> YOUR TASK
Using the listing below, retype exactly the lines starting at the one with "Calculations on Ga4SeSTe4" and ending at the one with "DFT results", and include both.

RECORDS FOR THIS EXERCISE: Begin

Computed values

Calculations on Ga4SeSTe4 in Cm, monoclinic with HSE06 yield an atomic volume of 29.9 A^3/atom.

{"compound": "Zr5Fe4Pd", "space_group": "P4/mmm, No. 123", "method": "r2SCAN", "Zr 4d orbital occupancy per atom": 3.1, "zirconium 4d band centre (filled states only, Fermi level at zero) [eV]": -2.14, "Fe 3d orbital occupancy per atom": 6.8, "iron 3d band centre (filled states only, Fermi level at zero) [eV]": -1.84, "Pd 4d orbital occupancy per atom": 9.2, "palladium 4d band centre (filled states only, Fermi level at zero) [eV]": -3.82}
{"compound": "Ca8Cu2Al", "space_group": "C2/m, No. 12", "method": "r2SCAN", "Cu 3d orbital occupancy per atom": 9.9, "copper 3d band centre (filled states only, Fermi level at zero) [eV]": -2.97, "Al 3p orbital occupancy per atom": 3.7, "aluminum 3p band centre (filled states only, Fermi level at zero) [eV]": -1.11}
{"compound": "Y2ZrCu4Si4", "space_group": "Immm, No. 71", "method": "r2SCAN", "Y 4d orbital occupancy per atom": 2.4, "yttrium 4d band centre (filled states only, Fermi level at zero) [eV]": -3.12, "Zr 4d orbital occupancy per atom": 3.1, "zirconium 4d band centre (filled states only, Fermi level at zero) [eV]": -2.42, "Cu 3d orbital occupancy per atom": 9.7, "copper 3d band centre (filled states only, Fermi level at zero) [eV]": -3.79}
{"compound": "CeMgInBr6", "space_group": "P-31c, No. 163", "method": "r2SCAN+U", "Ce 5d orbital occupancy per atom": 1.6, "Ce 4f orbital occupancy per atom": 1.2, "DOS-weighted average of E − E_VBM over occupied Ce 4f states [eV]": -0.17, "In 5s orbital occupancy per atom": 2.0, "DOS-weighted average of E − E_VBM over occupied In 5s states [eV]": -2.31, "In 5p orbital occupancy per atom": 0.7}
DFT results

With GGA-PBE, we obtain for GaInAsSb in R3m an energy of formation of -0.14 eV/atom. With PET-OMat-S (machine-learned potential), we obtain for TaW in Cmmm a lowest optical phonon at the zone centre (negative if imaginary) of 130.3 cm⁻¹. With GGA-PBE, we obtain for Cd2HgTe3 in P3m1 an elastic constant C44 of 9.70 GPa, a Poisson's ratio (Hill average) of 0.347, a longitudinal speed of sound in a polycrystal of 2.850 km/s, a transverse speed of sound in a polycrystal of 1.380 km/s and an elastic Debye temperature of 139.7 K. With HSE03, we obtain for LiCo₂O₄ in Imma, #74 a largest spin moment on one atom of 2.973 μB. With r²SCAN, we obtain for WTiV₂O₈ in Pm, #6 a density of states within about 0.4 eV of the Fermi level of 0.296 states/eV per atom, a spin polarisation near the Fermi level of 79.96 % and a largest spin moment on one atom of 1.639 μB. Calculations on 51R-SiC in R3m (+4.5% biaxial strain in the (0001) plane) with PET-OMat-S (machine-learned potential) yield a volume of 11.4 Å³/atom. When unstrained SiC (51-layer polytype, R3m) is measured, the volume is 10.34 Å³/atom (diffraction). Calculations on ordered Sn₀.₅Si₀.₅O₂ in Cmmm, #65 ((001)-plane biaxial strain: +2.4%) with GGA-PBE yield an energy relative to the unstrained cell of 12.46 meV/atom and a mean in-plane stress, positive in tension of 8.079 GPa. With PET-MAD-S 1.6 (machine-learned potential), we obtain for HfSSe in R3m (+1% uniaxial strain along [1-100]) a volume of 24.6 Å³/atom.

{"compound": "Pb2Si2CGe3", "space_group": "Cmm2", "method": "PET-OMAD-S (machine-learned potential)", "ΔEf [eV/atom]": 0.44}
{"compound": "C16H8Br2N2O2", "space_group": "P21/c", "method": "r2SCAN+D3(BJ)", "ΔEf [eV/atom]": -0.15}
{"compound": "LiAlSiS4", "space_group": "I-4", "method": "HSE", "ΔEf [eV/atom]": -1.11}
{"compound": "Cu2ZnGeS2Se2", "space_group": "Fmm2", "method": "r²SCAN", "ΔEf [eV/atom]": -0.50}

RECORDS FOR THIS EXERCISE: End

> WRITTEN SOLUTION
Calculations on Ga4SeSTe4 in Cm, monoclinic with HSE06 yield an atomic volume of 29.9 A^3/atom.

{"compound": "Zr5Fe4Pd", "space_group": "P4/mmm, No. 123", "method": "r2SCAN", "Zr 4d orbital occupancy per atom": 3.1, "zirconium 4d band centre (filled states only, Fermi level at zero) [eV]": -2.14, "Fe 3d orbital occupancy per atom": 6.8, "iron 3d band centre (filled states only, Fermi level at zero) [eV]": -1.84, "Pd 4d orbital occupancy per atom": 9.2, "palladium 4d band centre (filled states only, Fermi level at zero) [eV]": -3.82}
{"compound": "Ca8Cu2Al", "space_group": "C2/m, No. 12", "method": "r2SCAN", "Cu 3d orbital occupancy per atom": 9.9, "copper 3d band centre (filled states only, Fermi level at zero) [eV]": -2.97, "Al 3p orbital occupancy per atom": 3.7, "aluminum 3p band centre (filled states only, Fermi level at zero) [eV]": -1.11}
{"compound": "Y2ZrCu4Si4", "space_group": "Immm, No. 71", "method": "r2SCAN", "Y 4d orbital occupancy per atom": 2.4, "yttrium 4d band centre (filled states only, Fermi level at zero) [eV]": -3.12, "Zr 4d orbital occupancy per atom": 3.1, "zirconium 4d band centre (filled states only, Fermi level at zero) [eV]": -2.42, "Cu 3d orbital occupancy per atom": 9.7, "copper 3d band centre (filled states only, Fermi level at zero) [eV]": -3.79}
{"compound": "CeMgInBr6", "space_group": "P-31c, No. 163", "method": "r2SCAN+U", "Ce 5d orbital occupancy per atom": 1.6, "Ce 4f orbital occupancy per atom": 1.2, "DOS-weighted average of E − E_VBM over occupied Ce 4f states [eV]": -0.17, "In 5s orbital occupancy per atom": 2.0, "DOS-weighted average of E − E_VBM over occupied In 5s states [eV]": -2.31, "In 5p orbital occupancy per atom": 0.7}
DFT results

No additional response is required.